- Everything should be completely automated.
- If an existing process cannot be automated, it will be replaced.
- If a proposed process cannot be automated, it will be rejected.
- The SRE’s job is to automate themselves out of a job. In practice this means constantly automating menial tasks and moving on to solve more interesting problems.
- Servers are ephemeral. They can and will go away at any time.
- Servers live in auto-scaling groups that self-heal.
- Servers have health checks that assert the health of their process(es).
- Servers boot from images that are fully equipped and operational.
- Configuration management is not run against existing servers. It is used only to create images.
- Application servers are stateless.
- Engineers are ephemeral. They can and will go away at any time.
- Engineering workloads are shared. There are no individual silos.
- Engineering practices are documented. Documentation is up to date.
- All engineers have access to all codebases including Architects.
- All code changes are made via pull requests, verified, and approved.
- All code is functionally tested, unit tested, and linted.
- Linters are extremely opinionated. Engineers should feel empowered to propose changes to the rules in isolated discussions and pull requests.
- Unit tests and linters run on every pull request, preventing merges when the build fails.
- Functional tests run on every deploy, preventing (or rolling back) deploys when the build fails.
- Deploys are easy, fast, safe, and frequent.
- Changes are deployed on every merge.
- Deploys do not require any human interaction or approval.
- Deploy time matters and engineers should strive to make it faster.
- Deploys can be started manually with a single button. As many engineers as possible should have access to the button.
- Rollbacks happen automatically when a failed deploy is automatically detected.
- Rollbacks are held to all the same standards as deploys.
- The master branch is the only branch that gets deployed. All git branching is for the benefit of the engineer prior to merging the changes into master.
- It is easy to tell which commit is deployed.
- There is no such thing as a code freeze.
- Features are released by feature flags. Flipping a flag does not require a deploy. A “flip freeze” is acceptable.
- SRE’s operate as software engineers, not system administrators.
- Everything is managed in code. Any change to a system is a code change.
- Code is written to be read by other engineers. It is self-documenting.
- All processes are automated with software.
- CI/CD principles apply to all SRE code.
- The entire engineering team has access to all SRE code.
- Services are small, well defined, and isolated.
- Services are reasonably small and single purpose. If a service cannot be summarized succinctly, it is too big.

—————

WHAT THIS TASK INVOLVES:
In the engineering principles above, what is configuration management used for?

—————

Estimated by a model fitted to DFT

Formula, Space group, System, Functional, Remark, Result
θ-Al2O3, -, nearest-neighbor pair of rhenium at an aluminum site and substitutional phosphorus on the aluminum sublattice, surrogate HSE06, shallow levels aren't counted, location of ε(+2/+1) above the valence band edge 4.07 eV
β-Ga2O3, C2/m, nearest-neighbor pair of substitutional Mo on the Ga sublattice and a Hf atom occupying a Ga site, ML-HSE06, shallow levels aren't counted, transition level above valence band (+2/+1) 2.75 eV
rock-salt MgO, -, single Sc atom replacing Mg with Hf occupying one Mg site as its nearest neighbour, surrogate HSE06, shallow levels aren't counted, transition level for 0/-1 relative to the VBM 6.39 eV
rutile TiO2, -, nearest-neighbor pair of an O_i interstitial and Si replacing a Ti atom, surrogate HSE06, shallow levels aren't counted, ε(+2/+1) referenced to the valence band edge 0.67 eV
YF3, -, "interstitial Pd atom, q = +2, orthorhombic", ML-estimated HSE06, -, migration barrier 1.7 eV
monoclinic ZrO2, -, "complex of substitutional Cd on the Zr sublattice and an extra, interstitial F atom", estimated HSE06, shallow levels aren't counted, "+1/0 level, VBM-referenced 0.42 eV"
bixbyite Sc2O3, -, Si_O-Co_i complex, ML-HSE06, -, pair binding energy (Si_O(+4) + Co_i(+1) → Si_O–Co_i(+5)) -0.21 eV
alpha-quartz SiO2, -, Ca_Si-Ge_Si complex, ML-HSE06, shallow levels aren't counted, +2/+1 charge-state transition energy above the VBM 0.12 eV
HfSiO4, I41/amd, O interstitial beside a Sb_Hf substitution, estimated HSE06, -, binding energy when E_F lies at the conduction band's bottom -0.84 eV
diamond (C), -, complex of aluminum substituting for carbon and a chromium atom at an interstitial site, ML-estimated HSE06, shallow levels aren't counted, "+1/0 level, VBM-referenced 3.06 eV"
SiC, P63mc, "migration of interstitial Ba, 4H, charge +2", ML-predicted r2SCAN, -, hopping barrier for long-range diffusion 2.38 eV
zinc-blende GaAs, -, Nb at a site normally held by Ga and the Mo-on-Ga substitution side by side, ML-HSE06, -, binding energy at E_F = mid-gap 0.25 eV
HfO2, Pca21, Mo occupying one Hf site in the first coordination shell of Sc at a site normally held by Hf, surrogate HSE06, -, binding energy for all-neutral constituents 2.74 eV
HfZrO4, Pc, "Si substituting for Zr paired with a N_i interstitial, an ordered alloy", surrogate HSE06, shallow levels aren't counted, CBM-referenced depth of ε(+5/+3) 4.54 eV
beta-Si3N4, P63/m, nearest-neighbour configuration of an extra Mn atom between lattice sites and a single O interstitial, ML-HSE06, -, pair binding energy for a Fermi level at the conduction band's bottom -0.14 eV
silicon, -, phosphorus on the silicon site next to interstitial copper, ML-estimated HSE06, -, energy released by the reaction P_Si(+1) + Cu_i(0) → P_Si–Cu_i(+1) 0.05 eV
ZnTe, -, "S in interstitial configuration [+2], zinc-blende", ML-predicted HSE06, -, rate-limiting migration barrier 0.79 eV
hexagonal La2O3, P-3m1, F occupying one O site paired with Ca occupying one La site at nearest-neighbour distance, surrogate HSE06, shallow levels aren't counted, 0/-2 level relative to the VBM 5.12 eV
wurtzite AlN, -, Sc on Al's site next to Ta on Al's site, ML-HSE06, -, binding energy of the +1 complex 0.28 eV
CdTe, F-43m, "N_Te + V_Te complex in the -1 charge state, zinc-blende", ML-predicted r2SCAN, -, migration energy 1.83 eV
wurtzite GaN, -, Cd on Ga's site next to W on Ga's site, ML-estimated HSE06, -, energy gain upon Cd_Ga(-1) + W_Ga(+3) → Cd_Ga–W_Ga(+2) 1.47 eV
InGaZnO4, P2/m, "B_Zn-Sn_In complex, an ordered alloy", ML-estimated HSE06, -, neutral-state association energy -0.28 eV
CaF2, Fm-3m, nitrogen substituting for fluorine paired with substitutional tungsten on the calcium sublattice, surrogate HSE06, shallow levels aren't counted, transition level below conduction band (+5/+4) 8.28 eV
tetragonal SrTiO3, -, Hf on Sr's site next to Sb on Ti's site, ML-predicted HSE06, -, "complex binding energy, Hf_Sr(0) + Sb_Ti(0) → Hf_Sr–Sb_Ti(0) 0.06 eV"
cubic Y2O3, Ia-3, Ag atom occupying an Y site next to a S atom occupying an O site, ML-HSE06, -, binding energy (positive if they attract) (Ag_Y(0) + S_O(+2) → Ag_Y–S_O(+2)) 3.42 eV
wurtzite ZnO, -, Be_Zn-Ga_O complex, ML-estimated HSE06, -, "complex binding energy, Be_Zn(0) + Ga_O(+3) → Be_Zn–Ga_O(+3) 1.26 eV"
rhombohedral LaAlO3, -, Mo on Al's site next to a vacancy of O, surrogate HSE06, -, complex binding energy for total charge +1 1.08 eV
"In0.5Ga0.5As, with In and Ga in alternate (001) planes (the real alloy is mostly random)", -, B on In's site next to Cu on Ga's site, ML-estimated HSE06, shallow levels aren't counted, 0/-1 ionization level above the VBM 0.06 eV
bulk 2H-WSe2, -, Te on Se's site next to interstitial O, ML-predicted HSE06, -, binding energy (positive if they attract) (Te_Se(0) + O_i(-2) → Te_Se–O_i(-2)) 0.04 eV
zinc-blende ZnSe, F-43m, complex of substitutional C on the Zn site and a single C atom replacing Se at nearest-neighbour separation, ML-estimated HSE06, -, binding energy (positive if they attract) (C_Se(-1) + C_Zn(+2) → C_Se–C_Zn(+1)) 2.04 eV
orthorhombic Si2N2O, -, substitutional W on the Si sublattice beside O on the N site, ML-HSE06, -, binding energy of the pair in charge state +3 -1.72 eV
InP, -, "+2 state of Ru interstitial, zinc-blende", ML-predicted HSE06, -, migration barrier 1.43 eV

Estimated by a model fitted to DFT

Formula & Symmetry & System & Method & Remark & Result \\
\hline
crystalline InGaZnO4, with Ga and Zn ordered in rows & - & complex of a Hf atom occupying an In site and a Sr atom occupying a Zn site & ML-estimated HSE06 & - & complex binding energy for total charge +1 0.15 eV \\
fcc Cu & - & S substituting Cu and migrating via a Cu vacancy & estimated r2SCAN & - & migration barrier 0.75 eV \\
Hf0.5Zr0.5O2 in hafnia's polar orthorhombic form, with Hf and Zr in alternate (001) planes & - & first-neighbour pair formed by the Li-on-Hf substitution and the Li_i defect & ML-HSE06 & - & binding energy of the -2 complex 1.47 eV \\
monoclinic HfO2 & - & Nb on Hf's site next to interstitial Li & ML-HSE06 & - & neutral binding energy 1.45 eV \\
α-quartz SiO2 & - & nearest-neighbor pair of an O_i interstitial and Al on the Si site & ML-predicted HSE06 & - & binding energy (positive if they attract) (Al_Si(0) + O_i(+1) → Al_Si–O_i(+1)) 1.71 eV \\
rutile TiO2 & - & interstitial Co atoms in the +2 charge state & estimated HSE06 & - & diffusion barrier 0.9 eV \\
zinc-blende InP & - & Ga on the P sublattice directly beside the F interstitial & ML-predicted HSE06 & - & binding energy (positive if they attract) (between neutral defects) 1.14 eV \\
wurtzite AlN & - & substitutional Ga on the Al sublattice next to an extra, interstitial Co atom & estimated HSE06 & shallow levels aren't counted & 0/-1 thermodynamic level (from VBM) 5.04 eV \\
SiGe, ordered as zinc blende (the real alloy is random) & - & nearest-neighbor pair of fluorine in place of one germanium atom and substitutional carbon on the silicon sublattice & estimated HSE06 & shallow levels aren't counted & 0/-1 level relative to the VBM 0.88 eV \\
monoclinic ZrO2 & - & nearest-neighbour configuration of the Mo-on-Zr substitution and the H_i defect & ML-HSE06 & shallow levels aren't counted & position of the +1/-1 level above the VBM 3.95 eV \\
cubic Y2O3 & - & Sr at a site normally held by Y and a single Zr atom replacing Y on neighbouring sites & ML-predicted HSE06 & - & energy gain upon Sr_Y(0) + Zr_Y(+1) → Sr_Y–Zr_Y(+1) 0.22 eV \\
4H-SiC & - & Ge on Si's site next to Se on C's site & surrogate HSE06 & shallow levels aren't counted & transition level for +2/+1 relative to the VBM 2.48 eV \\
MgO & Fm-3m & B-on-Mg substitution directly beside C occupying one Mg site & ML-estimated HSE06 & shallow levels aren't counted & ε(0/-1) above the valence band maximum 5.12 eV \\
TaC & Fm-3m & zinc migration by the vacancy mechanism, rock-salt, on C's site, paired with a vacancy of C & ML-predicted r2SCAN & - & long-range migration barrier 3.98 eV \\
α-quartz GeO2 & P3121 & Ti atom occupying a Ge site beside Mg in place of one Ge atom & surrogate HSE06 & shallow levels aren't counted & +2/+1 level below the conduction band minimum 5.11 eV \\
GaSb & F-43m & Co migration by the interstitial mechanism, zinc-blende, charge 0 & surrogate r2SCAN & - & migration energy 0.25 eV \\
bulk 2H-WS2 & - & complex of Cl substituting for S and a vacant W site at nearest-neighbour separation & ML-HSE06 & - & binding energy with pair and constituents neutral 2.65 eV \\
In0.5Ga0.5As, with In and Ga in alternate (001) planes (the real alloy is mostly random) & - & complex of the Al-on-In substitution and a vacancy on the In sublattice at nearest-neighbour separation & ML-estimated HSE06 & - & neutral complex dissociation energy 0.05 eV \\
wurtzite BeO & - & nearest-neighbor pair of substitutional Sc on the Be sublattice and Fe substituting for Be & ML-estimated HSE06 & - & neutral-state association energy 1.8 eV \\
zinc-blende AlAs & - & Cu substituting for Al immediately neighbouring an extra H atom between lattice sites & ML-HSE06 & - & binding energy of the complex formed via Cu_Al(-2) + H_i(+1) → Cu_Al–H_i(-1) 1.41 eV \\
zinc-blende GaAs & F-43m & missing arsenic atom next to a Li_i interstitial & surrogate HSE06 & - & binding energy (positive if they attract) (Fermi level at the conduction band's bottom) 0.98 eV \\
β-Ga2O3 & C2/m & Mg_Ga substitution beside copper in place of one gallium atom & surrogate HSE06 & shallow levels aren't counted & ε(+1/0) above the valence band maximum 0.63 eV \\
theta-Al2O3 & - & N_O substitution next to Zn at an Al site & ML-predicted HSE06 & shallow levels aren't counted & thermodynamic charge transition level (+3/+2) from the valence band 0.12 eV \\
germanium & - & Ca-on-Ge substitution as a nearest neighbour of the C_Ge substitutional defect & ML-estimated HSE06 & shallow levels aren't counted & transition level above valence band (0/-2) 0.29 eV \\
zincite (ZnO) & - & single Be interstitial paired with the Mg_Zn substitutional defect at nearest-neighbour distance & ML-HSE06 & - & pair binding energy (Mg_Zn(0) + Be_i(+2) → Mg_Zn–Be_i(+2)) 0.02 eV \\
SnO2 & P42/mnm & C migration by the interstitial mechanism, rutile, charge 0 & surrogate r2SCAN & - & energy barrier for diffusion (excluding formation) 1.58 eV \\
rhombohedral LaAlO3 & R-3c & vacancy of Al next to a vacancy of La & ML-predicted HSE06 & shallow levels aren't counted & -4/-6 level below the conduction band minimum 3.56 eV \\
fluorite CeO2 & - & first-neighbour pair formed by one Li atom in place of a host Ce atom and one Ca atom in place of a host Ce atom & ML-estimated HSE06 & shallow levels aren't counted & -2/-3 thermodynamic level (from VBM) 1.37 eV \\
Si & Fd-3m & Ru migration by the interstitial mechanism, diamond-cubic, charge +2 & ML-predicted HSE06 & - & migration barrier 1.38 eV \\
bixbyite Sc2O3 & - & Mn(i) [+2] & ML-estimated HSE06 & - & hopping barrier for long-range diffusion 1.68 eV \\
h-BN & P63/mmc & nearest-neighbor pair of Y replacing a B atom and a Mo_B substitution & ML-predicted HSE06 & - & binding energy in the neutral charge state 0.77 eV \\
zinc-blende ZnS & F-43m & substitutional Ga on the S sublattice paired with an In atom occupying a Zn site & ML-estimated HSE06 & - & Fermi-level-dependent binding energy at mid-gap 0.92 eV \\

However they are worded, all statements below give machine-learned estimates of the named method's results, not calculations or measurements. Some random noise has been added.

Result for a complex of an interstitial Cr atom and N occupying one Ge site at nearest-neighbour separation in germanium, ML-estimated HSE06 level, pair binding strength (energy by which the neutral pair lies below its separate neutral constituents): 3.50 eV.
The ML-estimated HSE06 result for the neutral complex binding energy of a defect pair in C with La on the C sublattice next to vanadium at an interstitial site is 5.4 eV.
The ML-estimated r2SCAN+rVV10 work of adhesion (energy per area to part the interface into relaxed surfaces, leaving the impurity where the energy is lower) for the CuZn(110)/CuAl2-type Ni2B(101) boundary decorated with B at 4.2 atoms per nm² (remark: this method has passed no lab check, and failed one on pairs that react) is 3.2 J/m².
The minimum segregation energy (interface minus semiconductor interior, at the most favourable site) that ML-estimated r2SCAN assigns to the Mg-on-Ge substitution at the plane of contact between Au (fcc) and Ge(110) (remark: an idealized interface) is -2.1 eV.
In the ML-estimated r2SCAN description of an overlayer of Pd(001) on RuO2(110) (rutile structure) with 9.2 C atoms per square nanometre at the buried interface (remark: not checked against measurements), the relaxed work of separation (impurity left on the energetically preferred surface) is about 1.5 J/m2.
Applied to H on the S sublattice with a single H adatom as its nearest neighbour in monolayer WS2, ML-estimated HSE06 gives the binding energy (energy released when two neutral defects form a neutral pair) as 2.07 eV.
The entry for the interface between Ni(111) and corundum-type Al2O3(11-20) containing C at a coverage of 0.57 ML (remark: not checked against measurements) records the ML-estimated r2SCAN relaxed adhesion energy (work per area to split the interface, minimized over which surface keeps the impurity) as about 0.0 J/m².
The ML-estimated HSE06 association energy (energy released on pairing, with all species neutral) for the first-neighbour pair formed by Mg at a site normally held by Si and Al on the Si sublattice in zircon, ZrSiO4 is -0.3 eV.
Method: ML-estimated HSE06; property: binding energy (drop in energy from two distant neutral defects to one neutral pair); structure: germanium with a single vanadium interstitial sitting right next to vanadium at a site normally held by Ge; value: about 2.0 eV.
For tetragonal SrTiO3 with Na at a site normally held by Ti sitting right next to a single O vacancy, the binding energy (separated minus paired, all defects neutral) at the ML-estimated HSE06 level of theory is 5.03 eV.
With the ML-estimated HSE06 functional, the defect binding energy (pair and separate parts all uncharged, positive means bound) for the Hf_Si substitutional defect directly beside Mo on a host lattice site in Si works out to about 2.3 eV.
[ML-estimated r2SCAN] The relaxed work of adhesion for an overlayer of Ag(001) on anti-anatase-type Mo2N(001) with an amount of B equivalent to 1/4 ML at the buried interface (remark: not checked against measurements) is 1.3 J/m².
Within ML-estimated r2SCAN, the interface segregation energy (referenced to the dopant inside the semiconductor, negative if the best interface site attracts it) for interstitial Nb at an interface site in the PtSn/Si(110) stack (remark: an idealized interface) comes to -1.9 eV.
Note on one W atom in an interstitial position sitting between the Pd2Ge film and the Si(111) surface (remark: an idealized interface): segregation energy per dopant atom with ML-estimated r2SCAN is -1.88 eV.
Our ML-estimated r2SCAN estimate of the energy of segregation (dopant at the optimal interface site minus dopant in the semiconductor) for H at an interstitial site sitting between the amorphous Al0.9Mg0.1O1.45 film and the SiGe(001) surface (remark: an idealized interface; a learned potential made the glass) is -1.4 eV.
If you need the work of adhesion (energy per area to part the interface into relaxed surfaces, leaving the impurity where the energy is lower) for W(110) on Mn5Si3-type Ti5Si3(10-10) with 9.2 S atoms per square nanometre where the two meet (remark: not checked against measurements), ML-estimated r2SCAN gives 1.0 J/m².
For Si on the Ge sublattice at the interface that Ge(001) forms with Hf2Cu (remark: an idealized interface), the interface segregation energy (referenced to the dopant inside the semiconductor, negative if the best interface site attracts it) expected from ML-estimated r2SCAN is -0.48 eV.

—————

ANSWER AREA:
It is used only to create images, not run against existing servers.